1. ## Need examples for functions that fit the following

Give an example, if possible, of a sequence { $f_{n}$} $_{n \in N}$ of discontinuous functions on R which converges uniformly to:

a.) a discontinuous function on R

b.) a continuous function on R

Give an example of a sequence of functions { $f_{n}$} $_n \in N$ such that:

c.) $f_{n}$ is continuous and not differentiable but the sequence converges pointwise to a differentiable function

d.) {| $f_{n}$|} $_{n \in N}$ converges pointwise but { $f_{n}$} $_{n \in N}$ does not

2. Originally Posted by thaopanda
Give an example, if possible, of a sequence { $f_{n}$} $_{n \in N}$ of discontinuous functions on R which converges uniformly to:

a.) a discontinuous function on R

b.) a continuous function on R

Give an example of a sequence of functions { $f_{n}$} $_n \in N$ such that:

c.) $f_{n}$ is continuous and not differentiable but the sequence converges pointwise to a differentiable function

d.) {| $f_{n}$|} $_{n \in N}$ converges pointwise but { $f_{n}$} $_{n \in N}$ does not
a) Take the constant sequence of a discontinuous function
b) Take the sequence f(x)=0 if x<0, f(x)=1/n otherwise
c) Do you mean nowhere differentiable or only at one (or more) point?
d) Take $(-1)^n$

3. ## Nowhere differentiable

That was all the problem said, so I take it that it should be nowhere differentiable.

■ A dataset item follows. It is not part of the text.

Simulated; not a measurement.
{"series": "addition to dangling bonds, as the crystal changes (reaction: SiH₂(g) → SiH₂*; face: (110); cover of the other sites: H; site: two bonded surface atoms)", "what_changes": "the crystal", "about": "These values are gathered from the members' own records, and the series may have further members that aren't given here. A pair of members is compared in the methods that have both. The methods disagree on it if two put it in opposite orders, each by more than any stated margin, and it's otherwise too close to tell if one is within that margin. Signs are counted likewise. A percentage is null where the mean size is within the margin. Agreement between methods doesn't show that they're right.", "quantities": [{"quantity": "the largest rise on the whole way from the reactants to the products, any desorption included, in eV", "methods_and_checks": ["Plane-wave PAW DFT on slabs in the DFT code, with no zero-point terms. A learned potential proposed the structures, r²SCAN+rVV10 converged them, and any other method is a single point on those. This sort of step missed our check against measurements. Against the measured activation energy of acetylene's sticking on Si(001), with zero-point terms added and the lowest of our mechanisms, r²SCAN+rVV10 was 0.50 eV too low (311% of its size). On the same structures the error was 0.48 eV (302%) in HSE06-D3(BJ), 0.41 eV (255%) in rev-vdW-DF2, 0.01 eV (6%) in RPBE. An apparent activation energy of sticking is only a rough measure of the saddle's energy from the gas. RPBE has no dispersion term, so can put a state that dispersion binds, as it does a large adsorbed molecule, far too high. The methods' agreement is therefore also counted without it. A value “on a cluster” is a hybrid's on the slab, corrected to the named method on a cluster that is cut from it, and so isn't independent of that hybrid's."], "members": [{"member": "Ge, at two bonded surface atoms (bare Ge and bare Ge)", "note": "No saddle was found. Its own record lists a doubt.", "r²SCAN+rVV10": 0.0}, {"member": "Si, at two bonded surface atoms (bare Si and bare Si)", "note": "No saddle was found. Its own record lists a doubt.", "r²SCAN+rVV10": 0.0}]}, {"quantity": "the reaction energy, in eV", "methods_and_checks": ["Plane-wave PAW DFT on slabs in the DFT code, with no zero-point terms. A learned potential proposed the structures, r²SCAN+rVV10 converged them, and any other method is a single point on those. This sort of step missed our check against measurements. Against the measured activation energy of acetylene's sticking on Si(001), with zero-point terms added and the lowest of our mechanisms, r²SCAN+rVV10 was 0.50 eV too low (311% of its size). On the same structures the error was 0.48 eV (302%) in HSE06-D3(BJ), 0.41 eV (255%) in rev-vdW-DF2, 0.01 eV (6%) in RPBE. An apparent activation energy of sticking is only a rough measure of the saddle's energy from the gas. RPBE has no dispersion term, so can put a state that dispersion binds, as it does a large adsorbed molecule, far too high. The methods' agreement is therefore also counted without it. A value “on a cluster” is a hybrid's on the slab, corrected to the named method on a cluster that is cut from it, and so isn't independent of that hybrid's."], "members": [{"member": "Ge, at two bonded surface atoms (bare Ge and bare Ge)", "note": "Its own record lists a doubt.", "r²SCAN+rVV10": -2.88, "CCSD(T) on a cluster": -2.68, "HSE06-D3(BJ)": -2.85, "rev-vdW-DF2": -2.28, "RPBE": -1.93, "ωB97M-V on a cluster": -2.54}, {"member": "Si, at two bonded surface atoms (bare Si and bare Si)", "note": "Its own record lists a doubt.", "r²SCAN+rVV10": -3.54, "CCSD(T) on a cluster": -3.22, "HSE06-D3(BJ)": -3.48, "rev-vdW-DF2": -3.1, "RPBE": -2.77, "ωB97M-V on a cluster": -3.14}], "agreement": {"margin": 0.03, "all methods but CCSD(T) on a cluster and RPBE and ωB97M-V on a cluster": {"on_each_member's_sign": {"agree": 2, "disagree": 0}, "on_each_pair's_order": {"agree": 1, "disagree": 0}}, "all methods": {"on_each_member's_sign": {"agree": 2, "disagree": 0}, "on_each_pair's_order": {"agree": 1, "disagree": 0}}, "HSE06-D3(BJ) against r²SCAN+rVV10": {"on_each_member's_sign": {"agree": 2, "disagree": 0}, "on_each_pair's_order": {"agree": 1, "disagree": 0}, "mean_difference": 0.045, "mean_absolute_difference_as_percent_of_the_mean_size": 1.4, "mean_absolute_difference_in_changes_between_members_as_percent_of_their_mean_size": 4.5}, "rev-vdW-DF2 against r²SCAN+rVV10": {"on_each_member's_sign": {"agree": 2, "disagree": 0}, "on_each_pair's_order": {"agree": 1, "disagree": 0}, "mean_difference": 0.52, "mean_absolute_difference_as_percent_of_the_mean_size": 16.2, "mean_absolute_difference_in_changes_between_members_as_percent_of_their_mean_size": 24.2}, "CCSD(T) on a cluster against r²SCAN+rVV10": {"on_each_member's_sign": {"agree": 2, "disagree": 0}, "on_each_pair's_order": {"agree": 1, "disagree": 0}, "mean_difference": 0.26, "mean_absolute_difference_as_percent_of_the_mean_size": 8.1, "mean_absolute_difference_in_changes_between_members_as_percent_of_their_mean_size": 18.2}, "RPBE against r²SCAN+rVV10": {"on_each_member's_sign": {"agree": 2, "disagree": 0}, "on_each_pair's_order": {"agree": 1, "disagree": 0}, "mean_difference": 0.86, "mean_absolute_difference_as_percent_of_the_mean_size": 26.8, "mean_absolute_difference_in_changes_between_members_as_percent_of_their_mean_size": 27.3}, "ωB97M-V on a cluster against r²SCAN+rVV10": {"on_each_member's_sign": {"agree": 2, "disagree": 0}, "on_each_pair's_order": {"agree": 1, "disagree": 0}, "mean_difference": 0.37, "mean_absolute_difference_as_percent_of_the_mean_size": 11.5, "mean_absolute_difference_in_changes_between_members_as_percent_of_their_mean_size": 9.1}}}]}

The only thing I can think of that is nowhere differentiable is:

g(x) = |x| on [-1,1]
h(x) = g(x) if x $\in$ [-1,1];
otherwise, h(x-2) if x > 0 or h(x+2) if x < 0

f(x) = $\sum (\frac{3}{4})^n$ h( $4^nx$) with n going from 0 to $\infty$

4. Originally Posted by thaopanda
That was all the problem said, so I take it that it should be nowhere differentiable. The only thing I can think of that is nowhere differentiable is:

g(x) = |x| on [-1,1]
h(x) = g(x) if x $\in$ [-1,1];
otherwise, h(x-2) if x > 0 or h(x+2) if x < 0

f(x) = $\sum (\frac{3}{4})^n$ h( $4^nx$) with n going from 0 to $\infty$
So maybe take $F_k(x)=\frac{f(x)}{k}$. It's a pretty stupid example, but it does converge to $0$. I believe the convergence is uniform, but I'm not sure.